Ajahn Mun was born on Thursday, January 20, 1870, in a farming village named Baan Kham Bong, Khong Jiam, on the western bank of the Mekong River, in present day Si Mueang Mai District, Ubon Ratchathani Province of northeastern Thailand (Isan). Khong Jiam is located in a triangle of land where the Mun River flows into the Mekong River, as the Mekong turns east and flows into Laos. He was born into the Lao-speaking family of Kanhaew with Nai Kamduang as his father and Nang Jan as his mother. He was the eldest of nine children: eight boys and one girl.

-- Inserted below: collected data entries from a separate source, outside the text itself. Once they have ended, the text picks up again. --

At the GGA-PBEsol level, CsNO3 (cesium nitrate) (space group Pa-3, No. 205) (remark: with most of the surface rearranged) shows a share of the equilibrium shape on its main form of face of 100 %, a flatness of the equilibrium shape of 1, an elongation of the equilibrium shape of 1 and a sphericity of the equilibrium shape of 0.90.
At the HSE level, Al1 Ga1 S2 (space group R3m, No. 160) shows a computed least direct gap of 3.29 eV and a computed band gap with spin-orbit coupling of 2.11 eV.
According to HSE, Cu4Mg3WO8 (space group R-3m) has a volume of 12 Å³/atom.
According to r²SCAN+rVV10, Ag3 F6 In1 (space group P42/mcm, No. 132) has a net moment of 0.0 μB/atom.
According to r²SCAN, the (0001) surface of ilmenite-type LiNbO3 (space group R-3) has a surface energy of 0.3 J/m2.
At the HSEsol level, Au8 In7 Se16 Tl1 (space group P-4, No. 81) shows a computed band gap of 2.1 eV.
At the r²SCAN+rVV10 level, Si (silicon) (space group Pbam, No. 55) shows a volume of 20 Å³/atom. In experiments on Si (Fd-3m), the volume is 20.02 Å³/atom (298 K, diffraction).
According to r²SCAN+rVV10, SO2F2 (sulfuryl fluoride) (space group Fmm2, No. 42) has a shear modulus of 8 GPa and a Young's modulus of 19 GPa.
According to HSE06+D3, Po1 S14 Ti6 (space group R-3, No. 148) has a density of 3.57 g/cm³ and an energy above competing phases of 89 meV/atom.
According to r²SCAN+U, a (010) slab of CuV2O6 (copper metavanadate) (space group P-1, No. 2) has a surface energy of 0.5 J/m2.
According to r²SCAN, Al3 Ga1 O6 (space group R3, No. 146) has a shear modulus of 146 GPa and a Young's modulus of 367 GPa.
According to r²SCAN+rVV10, Al2 As1 Ga2 Sb3 (space group P-4m2, No. 115) has a density of 4.85 g/cm³ and a cohesive energy of 3.41 eV/atom.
Crystal	Symmetry	Case	Theory	Shortest nitrogen-silicon distance [Å]	Shortest nitrogen-iridium distance [Å]	Separation of the nitrogen atom from the closest ideal N-neighboring silicon lattice site [Å]
orthorhombic IrSi	Pnma	N_i, most stable position, N coordination: 1 Si + 3 Ir	DFT (r2SCAN)	1.71	2.05	1.25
First-principles data

Within r2SCAN+rVV10 with HSE06 band edges, R-3m Sr3P2O8(0001) on P212121 BeO2H2(011) is found to have a valence offset (film less substrate) of 1.83 eV and a conduction offset (film less substrate) of 1.76 eV.
Within HSE06 + spin-orbit coupling, the In<sub>0.5625</sub>Ga<sub>0.4375</sub>P–Al<sub>0.3125</sub>Ga<sub>0.6875</sub>As<sub>0.1875</sub>P<sub>0.8125</sub> heterointerface, pseudomorphic on GaP<sub>0.8125</sub>Sb<sub>0.1875</sub>(001) is found to have an electron barrier from the first layer into the second of -0.0385 eV, a hole barrier from the first layer into the second of 0.139 eV, a theoretical first layer's gap of 1.88 eV and a theoretical second layer's gap of 1.98 eV.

Mun was first ordained as a novice monk at age 16, in the local village monastery of Khambong. As a youth, he studied Buddhist teachings, history and folk legends in Khom, Khmer and Tham scripts from fragile palm leaf texts stored in the monastery library. He remained a novice for two years, until 1888, when it was necessary for him to leave the monastery, at his father's request.
Ajaan Mun's mode of practice was solitary and strict. He followed the Vinaya (monastic discipline) faithfully, and also observed many of what are known as the 13 classic dhutanga (ascetic) practices, such as living off alms, wearing robes made of cast-off rags, dwelling in the forest and eating only one meal a day. Searching out secluded places in the wilds of Thailand and Laos, he avoided the responsibilities of settled monastic life and spent long hours of the day and night in meditation. In spite of his reclusive nature, he attracted a large following of students willing to endure the hardships of forest life in order to study with him.